3.3k views Asked by At

I need to parse a large (>800MB) XML file from Jython. The XML is not deeply nested, containing about a million relevant elements. I need to convert these elements into real objects.

I've used nu.xom.* successfully before, but now that I've switched from Java to Jython, the library fails with the following message:

The parser has encountered more than "64,000" entity expansions in this document; this is the limit imposed by the application.

I have not found a way to fix this, so I probably have to look for another XML library. It could be either Java or Jython-compatible Python and should be efficient. Pythonic would be great, nu.xom.* is simple but not very pythonic. Do you have any suggestions?

4

There are 4 answers

1
John Machin On

Does jython support xml.etree.ElementTree? If so, use the iterparse method to keep your memory size down. Read this and use elem.clear() as described.

0
Steven D. Majewski On

Sax is the best way to parse large documents.

Sounds like you're hitting the default expansion limit.

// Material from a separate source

Calculated properties

Within DFT-PBEsol, NaSn2 [Fmmm] is found to have an electronic density of states near the Fermi level (within about 0.2 eV) of 0.421 states/eV per atom and a mean Fermi velocity ⟨vF⟩ of 9.370 10⁵ m/s.
Within optB88-vdW, the (11-20) surface of PbSiGe2 [P3m1] (6.2-Å-thick slab) is found to have an electronic density of states near the Fermi level (within about 0.2 eV) of 0.283 states/eV per atom.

See this note:

https://bugs.java.com/bugdatabase/view_bug?bug_id=4843787

You need to set System property "entityExpansionLimit" to change the default.

(added) see also the answer to this question.

0
Valentin Kantor On

there is a lxml python library, that can parse large files, without loading data to memory. but i don't know if i jython compatible

3
DKIT On

Try using the SAX parser, it is great for streaming large XML files.